1. One person should be designated as an Economic Development liaison, who would be a person "with all the answers" needed for prospective new businesses.

2. The city should "facilitate, not regulate" economic growth by conducting "a major, major reorganization of city ordinances." He suggested a "white zone" along the city's major thoroughfares, along U.S. Highway 64, Cherokee Street and Kerr Boulevard, where businesses may be established where there were no ordinances or where ordinances were adapted to encourage economic development.

3. The city should reduce the cost of doing business. Girdner noted that the city had one of the highest costs of new construction permits in the region, sometimes twice as high as in other cities of the same size. As an example, he said, Sallisaw is the only city to require new businesses to purchase their own transformers.

4. The city and the chamber should work together, Girdner pointed out, and should promote the city. He said, "Bad news sells, but it hurts the local economy."

Girdner concluded that he loved the city, and that the people in the audience loved the city, and all hoped to see positive attitudes and practices. Mayor Julie Ferguson said she appreciated the chamber's presentation and would seriously consider the suggestions with the city staff's assistance. New Ward 4 Commissioner Daryl Legg agreed, and said, "We've got to make it easier for businesses to come to Sallisaw, Oklahoma."

In other business the city commissioners approved the lease agreement with Fort Smith Aviation Services LLC to operate the Sallisaw Municipal Airport; approved the nomination of Robert Park as a candidate to fill an open position on the Oklahoma Municipal Retirement Fund Board of Trustees; authorized City Attorney John Robert Montgomery to seek debt collection of $11,895 for cleaning and powering property at 290 N. Cherry, owned by Property Choice Plus of Arkansas LLC; and approved the purchase of two dispatch consoles, at  an amount not to exceed $29,000 for the police department.
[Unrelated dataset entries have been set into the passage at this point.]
{"formula": "Fm-3m YP(100) on F-43m GaP(110)", "xc": "r²SCAN+rVV10 with HSE06 band edges", "remark": "this method failed a lab check: a barrier's change between two metals on one substrate", "φ_Bn [eV]": 1.05, "φ_Bp [eV]": 1.16}
{"formula": "Li2HfO3", "sg": "C2/c", "xc": "HSE06", "calculated E_g [eV]": 6.02}
{"formula": "tetragonal In(101) grown on cubic ZnTe(110)", "xc": "r²SCAN+rVV10", "closest atomic contact across the interface [Å]": 2.68, "dipole-induced potential shift at the interface [eV]": -0.515}
{"formula": "Ba3O5Ti", "sg": "I4/mcm", "xc": "r2SCAN", "G-modulus [GPa]": 38, "modulus of elasticity in tension [GPa]": 98}
{"formula": "film of hexagonal Nb2GaC(0001) on hexagonal AlN(0001)B, lattice match 2", "xc": "r²SCAN+rVV10 with HSE06 band edges", "remark": "this method failed a lab check: a barrier's change between two metals on one substrate", "φ_Bn [eV]": 1.26, "φ_Bp [eV]": 4.38}
{"formula": "cubic KF(100)/tetragonal Ba2ZrO4(001) interface", "xc": "r²SCAN+rVV10 with HSE06 band edges", "hole barrier from KF into Ba2ZrO4 [eV]": -3.52, "electron barrier from Ba2ZrO4 into KF [eV]": 0.269}
{"formula": "BeW2", "sg": "I4/mcm", "case": "partner: MgO(001), face: (0 0 1)", "xc": "a learned potential, on a structure that it relaxed and DFT didn't", "work of adhesion W_ad with MgO(001) from a machine-learning potential (structure relaxed with that potential, not DFT) [J/m2]": 1.63}
{"formula": "cubic Au(111) grown on InSe(0001) [P-6m2], lattice match 2", "xc": "r²SCAN+rVV10", "remark": "this method failed a lab check: work of separation", "work of separation (WoS) [J/m2]": 0.595}
{"formula": "Cu(111) coating on Ti2N(101)", "xc": "r²SCAN+rVV10", "interfacial cleavage energy [J/m2]": 2.84, "interfacial work of adhesion (bounded above by 2γ of the metal) [J/m2]": 2.84, "wetting angle [degrees]": 57.7, "interfacial separation [Å]": 2.06}
{"formula": "cubic NaCl(100)/cubic CdS(100) interface", "xc": "r²SCAN+rVV10 with HSE06 band edges", "hole barrier from NaCl into CdS [eV]": -1.76, "electron barrier from CdS into NaCl [eV]": 2.81}
{"formula": "Fm-3m KF(100) on R-3m Sr3P2O8(01-12)", "xc": "r²SCAN+rVV10 with HSE06 band edges", "hole barrier from KF into Sr3P2O8 [eV]": -1.72, "electron barrier from Sr3P2O8 into KF [eV]": -0.853}
{"formula": "InAs0.875Sb0.125/AlSb interface, pseudomorphic on GaSb(001)", "xc": "HSE06 + spin-orbit coupling", "electron barrier from InAs0.875Sb0.125 into AlSb [eV]": 1.38, "hole barrier from InAs0.875Sb0.125 into AlSb [eV]": -0.0561, "calculated bandgap of InAs0.875Sb0.125 [eV]": 0.135, "calculated bandgap of AlSb [eV]": 1.46}
{"formula": "InO6TeTl", "sg": "P321", "xc": "derived from HSE06 and from an estimate of the branch point (r²SCAN)", "shifted branch-point energy relative to the conduction band minimum [eV]": 1.360}
{"formula": "P2/c ScTaO4(010) on P2/c InTaO4(010)", "xc": "r²SCAN+rVV10", "work of separation (WoS) [J/m2]": 2.42, "closest atomic contact across the interface [Å]": 2.18, "dipole-induced potential shift at the interface [eV]": 0.0319}
{"formula": "cubic Ge(110)/orthorhombic Ca2SnO4(101) interface", "xc": "r²SCAN+rVV10 with HSE06 band edges", "hole barrier from Ge into Ca2SnO4 [eV]": 3.38, "electron barrier from Ca2SnO4 into Ge [eV]": -0.426}
{"formula": "Ba on BeTe(110)", "xc": "r2SCAN", "interfacial energy γ [J/m2]": -2.77}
Computed values

Compound	System	Method	Remark	Result
(111) surface of TiN with a full oxygen overlayer where the next nitrogen layer would lie and hydrogen on every third oxygen atom	C atom (in C5H9N2, which has no bond to the surface; bonded to H and 2 N) of reacted 1,3-dimethylimidazol-2-ylidene (turned into C5H9N2 (with H from the slab, with no bond to the surface)), areal coverage of 1.08 per square nanometer	r²SCAN ΔSCF on r²SCAN+rVV10 geometries	not checked against measurements; an idealized termination; other products may be lower; a charge-transfer final state, so the main line may lie higher	core-level C 1s binding-energy shift (relative to C bonded to 2 N in gaseous IMe, after adding the adsorbate-free surface's work function) 0.41 eV; final-state (screening) part of the C 1s shift (relative to C bonded to 2 N in gaseous IMe, after adding the adsorbate-free surface's work function) -3.45 eV
gaseous TaCl4	name: tantalum tetrachloride	ωB97M-V//ωB97X-D3(BJ)	a ground state's spin is unsure	Ta-centred 5d character of the orbital holding the additional electron in the structurally relaxed anion 70 %; Cl-centred 3p character of the orbital holding the additional electron in the structurally relaxed anion 22 %; portion of the geometry-optimised anion's extra-electron orbital falling outside the shells occupied in the free atoms 7 %; root-mean-square orbital radius r$_{rms}$ of the excess electron (relaxed anion) 1.7 angstrom
isolated slab with 8 metal-atom layers built from bulk ferroelectric Pca21 HfO$_{2}$ in the (011) orientation	c as the polar axis, O exchanged for F on the negative surface and F⁻ adsorbed on the positive surface, 3 of each per 1×2 cell of area 74 Å²	LDA on r²SCAN+rVV10 geometries	not checked against measurements; includes the effect of the field from its faces' net charge; it may have no barrier to the lower form; only metastable	slab excess energy over the bulk crystal and isolated HF and H$_{2}$O at 0 K, divided by the combined area of both faces 0.881 J/m2; total energy referenced to the monoclinic (P21/c) bulk crystal and isolated HF and H$_{2}$O at T = 0 K 303.8 meV per cation
Si(100)-(2×1), with one H on each dimer atom	etch step (*Si)2(*SiH)SiF + H2O2(g) → (*Si)2SiF(OH) + *SiH(OH) (H2O2 breaking the Si-Si dimer bond), 1.18 nm² cell	HSE06-D3(BJ)//r²SCAN+rVV10 with a ωB97M-V cluster correction	r2SCAN+rVV10 missed its lab check on barriers; a higher saddle may lie on the way; a lower path may exist; a structure isn't fully relaxed; other bonds change too	activation barrier from an intermediate 1.95 eV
DFT results

Task: estimate the r²SCAN result for a free-standing (110) slab, 2.99 nm thick, of TiN (titanium nitride) in Fm-3m, No. 225 (20 atomic layers).
Answer: optimized spacing between layers 1 and 2, counted from the top surface 1.336 Å, optimized spacing between layers 2 and 3, counted from the top surface 1.558 Å and optimized spacing between layers 3 and 4, counted from the top surface 1.513 Å

Task: estimate the r²SCAN result for a free-standing 1.1 nm thick (111) film of Rh in Fm-3m (5 atomic layers, with 8 Cl atoms/nm² adsorbed in an ordered layer on the top face).
Answer: optimized spacing between layers 1 and 2, counted from the top surface 2.166 Å, optimized spacing between layers 2 and 3, counted from the top surface 2.211 Å and optimized spacing between layers 3 and 4, counted from the top surface 2.180 Å

Q: What does r²SCAN give for a free-standing (110) slab, 1.05 nm thick, of intermetallic RuAl in Pm-3m, No. 221 (5 atomic layers, with 7.9 N atoms/nm² adsorbed in an ordered layer on the top face) (remark: magnetic here, unlike the bulk, perhaps spuriously)?
A: The optimized spacing between layers 1 and 2, counted from the top surface is 2.163 Å, the optimized spacing between layers 2 and 3, counted from the top surface is 2.099 Å and the optimized spacing between layers 3 and 4, counted from the top surface is 2.105 Å.

Task: estimate the r²SCAN result for a free-standing (110) slab, 4.05 nm thick, of Cu in Fm-3m, No. 225 (32 atomic layers).
Answer: optimized spacing between layers 1 and 2, counted from the top surface 1.140 Å, optimized spacing between layers 2 and 3, counted from the top surface 1.317 Å and optimized spacing between layers 3 and 4, counted from the top surface 1.254 Å

Task: estimate the r²SCAN result for a free-standing (10-10) slab, 1.12 nm thick, of MoP (molybdenum phosphide) in P-6m2, No. 187 (8 atomic layers, unlike faces with the top one P-terminated, with 9.7 N atoms/nm² adsorbed in an ordered layer on the top face) (remark: the adsorbed layer is unstable against desorbing as molecules).
Answer: optimized spacing between layers 1 and 2, counted from the top surface 1.034 Å, optimized spacing between layers 2 and 3, counted from the top surface 1.852 Å and optimized spacing between layers 3 and 4, counted from the top surface 0.925 Å

Task: estimate the r²SCAN result for a free-standing 2.99 nm thick (0001) film of Ru in P63/mmc (14 atomic layers).
Answer: optimized spacing between layers 1 and 2, counted from the top surface 2.047 Å, optimized spacing between layers 2 and 3, counted from the top surface 2.137 Å and optimized spacing between layers 3 and 4, counted from the top surface 2.142 Å

Task: estimate the r²SCAN result for a free-standing 0.91 nm thick (111) film of Mo in Im-3m (10 atomic layers).
Answer: optimized spacing between layers 1 and 2, counted from the top surface 0.711 Å, optimized spacing between layers 2 and 3, counted from the top surface 0.710 Å and optimized spacing between layers 3 and 4, counted from the top surface 1.039 Å

Q: What does r²SCAN give for a free-standing (111) slab, 1.89 nm thick, of intermetallic Al3Sc in Pm-3m, No. 221 (8 atomic layers, with 3.5 F atoms/nm² adsorbed in an ordered layer on the top face)?
A: The optimized spacing between layers 1 and 2, counted from the top surface is 2.388 Å, the optimized spacing between layers 2 and 3, counted from the top surface is 2.379 Å and the optimized spacing between layers 3 and 4, counted from the top surface is 2.365 Å.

Within vdW-DF3-opt2, rhombohedral ZnAl2C in R-3m is found to have a N(E) within ~0.2 eV of EF of 0.250 states/eV per atom and an avg. Fermi velocity vF of 5.702 10⁵ m/s. Within DFT-HSE06, orthorhombic Be2Zn2STe3 in Pmm2 is found to have a theoretical min. direct gap of 2.381 eV and a median optical transition energy of 6.153 eV. SmRh3B in Pm-3m was studied in DFT-PBEsol, where its incompressibility equals 188 GPa. monoclinic Pb5SnTe6 in C2/m was studied in GFN1-xTB (tight binding), where its atomic volume equals 29.2 Å3/atom. Within N12-SX, α-MoB2 in P6/mmm is found to have a theoretical band gap Eg of 0.00 eV. Experimentally, it has a band gap of 0 eV (hexagonal, metallic, no gap). orthorhombic-I ZrO2 in Pbca (biaxially strained by +1.6% in the (001) plane, cell otherwise fixed) was studied in r2SCANh, where its theoretical min. direct gap equals 5.165 eV. In the lab, unstrained ZrO2 (monoclinic, P21/c) shows a smallest direct gap of 5.3 eV (electron energy loss spectroscopy). Within DFT-r2SCAN, rhombohedral Ag3GeF7 in R3m (in the unit cell of Ag3TiF7) (remark: doubtful) is found to have a harmonic average of the effective mass of holes over crystal directions of 3.498 m_e. orthorhombic LiMgFeO3 in Imm2 (+1.5% strain along [001], no Poisson relaxation) was studied in DFT-PBEsol (remark: doubtful: it relaxed to a cell whose proportions differ from the given one's by over 8%), where its average electron effective mass equals 2.81 m_e. Within DFT-PBEsol, tetragonal GaBSi4As2 in I-4 (in the unit cell of GaBSi4P2) is found to have a N(E) within ~0.2 eV of EF of 0.054 states/eV per atom. cubic Ag3PO4 (biaxially strained by +2.25% in the (001) plane, cell otherwise fixed) was studied in PBE0, where its theoretical band gap Eg equals 2.47 eV. cubic NbCo2Ge in Fm-3m was studied in DFT (LDA), where its net spin moment equals 0.35 Bohr magnetons per atom. Within rVV10, monoclinic C18H8Se4 in P2_1/c is found to have a harmonic average of the effective mass of holes over crystal directions of 1.090 m_e, a Voigt–Reuss–Hill shear modulus of 5.50 GPa, a Young's modulus E in the Hill approximation of 14.55 GPa and a Hill-averaged Poisson ratio of 0.323.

The commissioners tabled, for further review, a request from the Sallisaw Now Coalition to move the organization's prevention specialist position to be under the City of Sallisaw, from the current oversight of People Inc.; and tabled the decision on how  Brushy Lake City Park should be managed. City Manager Clayton E. Lucas II suggested the city would save money by not having a manager on site, but rather an automated self-registration and payment kiosk for campers. The commissioners asked Lucas to prepare  a detailed plan for the kiosk system. The present park manager, Mike Hancock, is retiring on June 30.